Emotional biases and avoiding the pitfalls of America's Dunning-Kruger epidemic

Daisy Luther
The Organic Prepper


It's time to address an epidemic in the United States. It's one that could be deadly, particularly to liberty. It's an epidemic of Dunning-Kruger. It's why ignorant people are so certain that they're right.

What's that, you ask?

The Dunning Kruger effect is a cognitive bias in which individuals, who are unskilled at a particular task, believe themselves to possess above-average ability in performing the task. On the other hand, as individuals become more skilled in a particular task, they may mistakenly believe that they possess below-average ability in performing those tasks because they may assume that all others possess equal or greater ability. In other words, "the miscalibration of the incompetent stems from an error about the self, whereas the miscalibration of the highly competent stems from an error about others." (source)
And haven't we all seen that lately? Let's look at a recent example right here in the good ole USA.

Those who haven't lived like the rest of us are the ones shouting the loudest.

Let's start with the current gun control debate.

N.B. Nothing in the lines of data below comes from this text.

Computed values

Sr₄PtO₆ (R3̄c, rhombohedral) | r²SCAN | a-axis lattice thermal conductivity at 300 K (r2SCAN, phonon BTE) 3.44 W/(m·K) | κ_L along b at 300 K (r2SCAN, phonon BTE) 3.44 W/(m·K) | κ_L along c at 300 K (r2SCAN-BTE) 4.20 W/(m·K) | phonon mean free path at 50% cumulative lattice thermal conductivity at 300 K (BTE, r2SCAN) 22.3 nm | direction-averaged phonon thermal conductivity of the isotopically pure crystal at 300 K from the Boltzmann transport equation with r2SCAN 3.70 W/(m·K) | four-phonon scattering rate of heat-carrying phonons normalized to their total rate at 300 K (Boltzmann equation, r2SCAN functional) 5.3 %
BaSn₂S₅ (Pccn, orthorhombic) | r²SCAN | a-axis lattice thermal conductivity at 300 K (r2SCAN, phonon BTE) 2.04 W/(m·K) | κ_L along b at 300 K (r2SCAN, phonon BTE) 1.23 W/(m·K) | κ_L along c at 300 K (r2SCAN-BTE) 0.59 W/(m·K) | phonon mean free path at 50% cumulative lattice thermal conductivity at 300 K (BTE, r2SCAN) 19.1 nm | direction-averaged phonon thermal conductivity of the isotopically pure crystal at 300 K from the Boltzmann transport equation with r2SCAN 1.30 W/(m·K) | four-phonon scattering rate of heat-carrying phonons normalized to their total rate at 300 K (Boltzmann equation, r2SCAN functional) 8.1 %
AgCuCdSiSe₄ (I4̄, tetragonal) | r²SCAN | a-axis lattice thermal conductivity at 300 K (r2SCAN, phonon BTE) 1.22 W/(m·K) | κ_L along b at 300 K (r2SCAN, phonon BTE) 1.22 W/(m·K) | κ_L along c at 300 K (r2SCAN-BTE) 1.01 W/(m·K) | phonon mean free path at 50% cumulative lattice thermal conductivity at 300 K (BTE, r2SCAN) 45.4 nm | direction-averaged phonon thermal conductivity of the isotopically pure crystal at 300 K from the Boltzmann transport equation with r2SCAN 1.16 W/(m·K) | four-phonon scattering rate of heat-carrying phonons normalized to their total rate at 300 K (Boltzmann equation, r2SCAN functional) 22.0 %
CaBi₂Te₄ (R3̄m, rhombohedral) | r2SCAN+rVV10 | a-axis lattice thermal conductivity at 300 K (r2SCAN, phonon BTE) 2.74 W/(m·K) | κ_L along b at 300 K (r2SCAN, phonon BTE) 2.74 W/(m·K) | κ_L along c at 300 K (r2SCAN-BTE) 0.84 W/(m·K) | phonon mean free path at 50% cumulative lattice thermal conductivity at 300 K (BTE, r2SCAN) 28.2 nm | four-phonon scattering rate of heat-carrying phonons normalized to their total rate at 300 K (Boltzmann equation, r2SCAN functional) 9.1 % | highest principal lattice thermal conductivity (LTC) at 300 K from an r2SCAN phonon BTE calculation 2.74 W/(m·K)
tristrontium tungstate (Sr₃WO₆) (P2₁/c, monoclinic) | r²SCAN | a-axis lattice thermal conductivity at 300 K (r2SCAN, phonon BTE) 1.64 W/(m·K) | κ_L along b at 300 K (r2SCAN, phonon BTE) 1.61 W/(m·K) | κ_L along c at 300 K (r2SCAN-BTE) 1.68 W/(m·K) | phonon mean free path at 50% cumulative lattice thermal conductivity at 300 K (BTE, r2SCAN) 12.7 nm | direction-averaged phonon thermal conductivity of the isotopically pure crystal at 300 K from the Boltzmann transport equation with r2SCAN 1.69 W/(m·K) | four-phonon scattering rate of heat-carrying phonons normalized to their total rate at 300 K (Boltzmann equation, r2SCAN functional) 17.5 %
Sm₂InTe (Cmcm, orthorhombic) | r²SCAN (remark: without scattering by electrons; metallic, and in good metals electrons carry most of the heat; the lattice part leaves out scattering by electrons, so may be too high) | a-axis lattice thermal conductivity at 300 K (r2SCAN, phonon BTE) 7.68 W/(m·K) | κ_L along b at 300 K (r2SCAN, phonon BTE) 3.78 W/(m·K) | κ_L along c at 300 K (r2SCAN-BTE) 8.04 W/(m·K) | direction-averaged phonon thermal conductivity of the isotopically pure crystal at 300 K from the Boltzmann transport equation with r2SCAN 6.71 W/(m·K) | highest principal lattice thermal conductivity (LTC) at 300 K from an r2SCAN phonon BTE calculation 8.04 W/(m·K)
Zn₂Al₂S₅ (P2₁, monoclinic) | r²SCAN | a-axis lattice thermal conductivity at 300 K (r2SCAN, phonon BTE) 8.45 W/(m·K) | κ_L along b at 300 K (r2SCAN, phonon BTE) 10.48 W/(m·K) | κ_L along c at 300 K (r2SCAN-BTE) 7.64 W/(m·K) | phonon mean free path at 50% cumulative lattice thermal conductivity at 300 K (BTE, r2SCAN) 203.2 nm | direction-averaged phonon thermal conductivity of the isotopically pure crystal at 300 K from the Boltzmann transport equation with r2SCAN 8.99 W/(m·K) | four-phonon scattering rate of heat-carrying phonons normalized to their total rate at 300 K (Boltzmann equation, r2SCAN functional) 6.9 %
half-Heusler LiAlSi | r²SCAN | a-axis lattice thermal conductivity at 300 K (r2SCAN, phonon BTE) 4.58 W/(m·K) | κ_L along b at 300 K (r2SCAN, phonon BTE) 4.58 W/(m·K) | κ_L along c at 300 K (r2SCAN-BTE) 4.58 W/(m·K) | phonon mean free path at 50% cumulative lattice thermal conductivity at 300 K (BTE, r2SCAN) 42.0 nm | direction-averaged phonon thermal conductivity of the isotopically pure crystal at 300 K from the Boltzmann transport equation with r2SCAN 4.59 W/(m·K) | four-phonon scattering rate of heat-carrying phonons normalized to their total rate at 300 K (Boltzmann equation, r2SCAN functional) 23.9 %
ordered CaTe₀.₅S₀.₅ (R3m, rhombohedral) | r2SCAN+rVV10 | a-axis lattice thermal conductivity at 300 K (r2SCAN, phonon BTE) 3.69 W/(m·K) | κ_L along b at 300 K (r2SCAN, phonon BTE) 3.69 W/(m·K) | κ_L along c at 300 K (r2SCAN-BTE) 1.25 W/(m·K) | phonon mean free path at 50% cumulative lattice thermal conductivity at 300 K (BTE, r2SCAN) 11.5 nm | direction-averaged phonon thermal conductivity of the isotopically pure crystal at 300 K from the Boltzmann transport equation with r2SCAN 2.90 W/(m·K) | four-phonon scattering rate of heat-carrying phonons normalized to their total rate at 300 K (Boltzmann equation, r2SCAN functional) 12.3 %
wurtz-kesterite Ag₂ZnSiS₄ | r²SCAN | a-axis lattice thermal conductivity at 300 K (r2SCAN, phonon BTE) 0.65 W/(m·K) | κ_L along b at 300 K (r2SCAN, phonon BTE) 0.59 W/(m·K) | κ_L along c at 300 K (r2SCAN-BTE) 0.62 W/(m·K) | phonon mean free path at 50% cumulative lattice thermal conductivity at 300 K (BTE, r2SCAN) 19.0 nm | direction-averaged phonon thermal conductivity of the isotopically pure crystal at 300 K from the Boltzmann transport equation with r2SCAN 0.62 W/(m·K) | four-phonon scattering rate of heat-carrying phonons normalized to their total rate at 300 K (Boltzmann equation, r2SCAN functional) 25.1 %
TiSn9O20 (C2/m) | r²SCAN | a-axis lattice thermal conductivity at 300 K (r2SCAN, phonon BTE) 26.09 W/(m·K) | κ_L along b at 300 K (r2SCAN, phonon BTE) 23.43 W/(m·K) | κ_L along c at 300 K (r2SCAN-BTE) 21.70 W/(m·K) | phonon mean free path at 50% cumulative lattice thermal conductivity at 300 K (BTE, r2SCAN) 73.9 nm | direction-averaged phonon thermal conductivity of the isotopically pure crystal at 300 K from the Boltzmann transport equation with r2SCAN 24.54 W/(m·K) | four-phonon scattering rate of heat-carrying phonons normalized to their total rate at 300 K (Boltzmann equation, r2SCAN functional) 3.6 %
CdZnPb₂As₄ (I4̄, tetragonal) | r2SCAN+rVV10 (remark: without scattering by electrons; metallic, and in good metals electrons carry most of the heat; the lattice part leaves out scattering by electrons, so may be too high) | a-axis lattice thermal conductivity at 300 K (r2SCAN, phonon BTE) 8.14 W/(m·K) | κ_L along b at 300 K (r2SCAN, phonon BTE) 8.14 W/(m·K) | κ_L along c at 300 K (r2SCAN-BTE) 7.39 W/(m·K) | direction-averaged phonon thermal conductivity of the isotopically pure crystal at 300 K from the Boltzmann transport equation with r2SCAN 7.95 W/(m·K) | highest principal lattice thermal conductivity (LTC) at 300 K from an r2SCAN phonon BTE calculation 8.14 W/(m·K)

We have high school kids who think they are experts on policy, firearms, and the Constitution, smugly telling us how clueless they believe we are.

We have movie stars who make millions from movies where they shoot people and who are protected by armed security guards, telling us that we law-abiding citizens who have guns are vicariously responsible for every school shooting that has ever happened.

We have wealthy city dwellers who live in buildings with doormen telling the rest of us that we're nuts for wanting to protect ourselves.
And all of these people who want to loudly tell the rest of us how to live our lives have one thing in common: they are completely out of touch with the real world.